> [Source extract]:
Jimmy Davlouros is back at the helm of BenQ Canada after a brief stint running the North American operation as executive vice-president, based in Los Angeles.

Davlouros moved to the California area in April of this year to help the company achieve the type of brand awareness he created from the Canadian subsidiary.

However, according to Davlouros, BenQ Canada entered into a sales tailspin soon after his departure.

As a result BenQ Canada was forced to layoff nine employees from its Toronto headquarters. BenQ Canada had 27 employees earlier this year and is now down to 18. “It is unfortunate, but business is business,” Davlouros said.

As for his plans for building up the U.S. division, Davlouros said BenQ will be a major contender for market share in the U.S., but that it take more time to build those accounts and the brand.

“We cannot afford for (the Canadian) business to disappear and so the business model in the U.S. is going to take some time and I will be back in Canada,” he added.Davlouros said, BenQ Canada reported more than US$120 million in its first year of operations, which was last year.

While in the U.S., Davlouros was able to make business arrangements with Staples and Best Buy. He said BenQ was in 6,000 retail locations in America.

> [Brief]:
Using the article about BenQ Canada, answer these short questions.
(a) In which month did Davlouros move to the California area?
(b) How many employees did BenQ Canada lay off from its Toronto headquarters?
(c) With which two companies did Davlouros make business arrangements while in the U.S.?

> [Recorded data]:
[0.44, 0.29, 33.06], [-0.72, 3.46, 32.72], [-1.15, 1.31, 32.36], [0.4, 3.69, 32.32], [1.56, 3.8, 31.87], [-1.42, 6.79, 48.85], [-2.52, 7.19, 48.66], [4.49, 3.55, 48.04], [-3.69, 7.61, 48.5], [6.1, 4.59, 48.09], [0.27, 6.6, 48.0], [-1.06, 10.17, 47.72], [0.05, 9.94, 47.28], [0.1, 6.87, 45.95], [-1.03, 6.63, 45.55], [3.05, 4.35, 45.3], [-2.15, 6.31, 45.18], [-3.56, 9.23, 45.05], [-3.84, 7.24, 44.85], [-2.45, 9.58, 44.68], [-1.34, 9.87, 44.28], [1.41, 6.96, 42.87], [0.33, 7.34, 42.44], [-1.06, 9.73, 42.28], [-0.74, 7.76, 42.04], [3.4, 4.81, 42.04], [-2.44, 6.78, 41.8], [4.47, 4.39, 41.63], [5.55, 4.02, 41.2], [-2.73, 6.94, 39.8], [1.71, 6.57, 39.37], [5.84, 4.19, 39.2], [0.64, 6.16, 38.96], [-0.74, 9.11, 38.97], [-1.06, 7.14, 38.72], [0.33, 9.52, 38.56], [4.17, 3.99, 38.13], [-1.34, 7.01, 36.73], [-2.47, 7.3, 36.35], [4.46, 3.75, 36.14], [-3.59, 7.65, 36.02], [6.15, 4.68, 35.69], [0.3, 6.71, 35.68], [-1.04, 10.19, 35.32], [0.07, 9.85, 34.9], [0.01, 7.01, 33.71], [-1.14, 6.72, 33.39], [2.99, 4.35, 33.17], [-2.27, 6.36, 33.11], [4.7, 3.41, 33.02], [-4.0, 7.19, 32.6], [-2.55, 9.58, 32.45], [-1.5, 9.71, 31.79]], "largest_force_eV_per_A": 0.066}, "run_times": ["structure search with the learned potential PET-MAD and D3 (240 atoms): 877 s on 16 vCPUs (AMD EPYC).", "r²SCAN+rVV10 potentials and edges of a bulk crystal in our DFT code, 2 runs (4 to 16 atoms): 4 to 10 s each on 16 vCPUs (AMD EPYC).", "HSE06 band edges of a bulk crystal in our DFT code, 2 runs (4 to 16 atoms): 7 to 15 s each on 16 vCPUs (AMD EPYC).", "r²SCAN+rVV10 relaxation of a slab in our DFT code, 5 runs (96 to 240 atoms): 86 to 770 s each on 16 vCPUs (Intel Xeon).", "r²SCAN+rVV10 single point of a slab in our DFT code, 5 runs (96 to 240 atoms): 63 to 324 s each on 16 vCPUs (Intel Xeon)."]}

(AMD EPYC).", "r²SCAN+rVV10 single point, with a search for lower electronic states, 14 runs (126 to 140 atoms): 80 to 235 s each on 16 vCPUs (AMD EPYC).", "r²SCAN+rVV10 relaxation of a molecule in the DFT code, with the learned potential PET-MAD choosing the steps, 2 runs (3 to 14 atoms): 17 to 25 s each on 8 vCPUs (AMD EPYC).", "r²SCAN+rVV10 single point of a molecule in the DFT code, with a search for lower electronic states, 2 runs (3 to 14 atoms): 39 to 49 s each on 8 vCPUs (AMD EPYC, Intel Xeon).", "search for the step's paths with the learned potential PET-MAD and D3(BJ), 2 runs (140 atoms): 5,024 to 6,423 s each on 16 vCPUs (AMD EPYC).", "first guesses at the step's saddles with the learned potential PET-MAD and D3(BJ), 2 runs (140 atoms): 462 to 494 s each on 16 vCPUs (AMD EPYC).", "searches for saddles and their ends with a learned potential, and not DFT, 6 runs (140 atoms): 24 to 357 s each on one shared H100.", "turning groups about their bonds, with no energies, 2 runs: 2 s each on 4 vCPUs (Intel Xeon).", "checks of the proposed structures with the learned potential PET-MAD and D3(BJ), 2 runs (140 atoms): 261 to 512 s each on 8 vCPUs (AMD EPYC).", "r²SCAN+rVV10 search for saddles and their ends in the DFT code, with the learned potential PET-MAD choosing the steps, 2 runs (140 atoms): 761 to 1,000 s each on 16 vCPUs (AMD EPYC).", "rev-vdW-DF2 single point of a molecule in the DFT code, with a search for lower electronic states, 2 runs (3 to 14 atoms): 20 s each on 8 vCPUs (AMD EPYC).", "optB88-vdW single point of a molecule in the DFT code, with a search for lower electronic states, 2 runs (3 to 14 atoms): 19 to 21 s each on 8 vCPUs (AMD EPYC).", "HSE06-D3(BJ) single point of a molecule in the DFT code, with a search for lower electronic states, 2 runs (3 to 14 atoms): 19 to 25 s each on 8 vCPUs (AMD EPYC).", "ωB97M-V single point of a molecule in the DFT code, with a search for lower electronic states, 2 runs (3 to 14 atoms): 58 to 59 s each on 8 vCPUs (AMD EPYC).", "rev-vdW-DF2 single point, with a search for lower electronic states, 2 runs (126 to 140 atoms): 44 to 55 s each on 16 vCPUs (AMD EPYC).", "optB88-vdW single point, with a search for lower electronic states, 2 runs (126 to 140 atoms): 53 to 58 s each on 16 vCPUs (AMD EPYC).", "HSE06-D3(BJ) single point, with a search for lower electronic states, 2 runs (126 to 140 atoms): 18 to 22 s each on one H200.", "ωB97M-V single point, with a search for lower electronic states, 2 runs (126 to 140 atoms): 43 to 49 s each on one H200.", "rev-vdW-DF2 single points on 3 structures in the DFT code, with a search for lower electronic states (140 atoms): 195 s on 16 vCPUs (AMD EPYC).", "optB88-vdW single points on 3 structures in the DFT code, with a search for lower electronic states (140 atoms): 169 s on 16 vCPUs (AMD EPYC).", "HSE06-D3(BJ) single points on 3 structures in the DFT code, with a search for lower electronic states (140 atoms): 56 s on one H200.", "ωB97M-V single points on 3 structures in the DFT code, with a search for lower electronic states (140 atoms): 117 s on one H200.", "rev-vdW-DF2 single points on 4 structures in the DFT code, with a search for lower electronic states (140 atoms): 262 s on 16 vCPUs (AMD EPYC).", "optB88-vdW single points on 4 structures in the DFT code, with a search for lower electronic states (140 atoms): 215 s on 16 vCPUs (AMD EPYC).", "HSE06-D3(BJ) single points on 4 structures in the DFT code, with a search for lower electronic states (140 atoms): 77 s on one H200.", "ωB97M-V single points on 4 structures in the DFT code, with a search for lower electronic states (140 atoms): 175 s on one H200.", "r²SCAN+rVV10 force constants by finite differences in the DFT code, 9 runs (126 to 140 atoms): 144 to 926 s each on 16 vCPUs (AMD EPYC).", "r²SCAN+rVV10 force constants by finite differences in the DFT code, 2 runs (3 to 14 atoms): 42 to 373 s each on 8 vCPUs (AMD EPYC)."]}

> [Solution for this problem]:
(a) April
(b) Nine
(c) Staples and Best Buy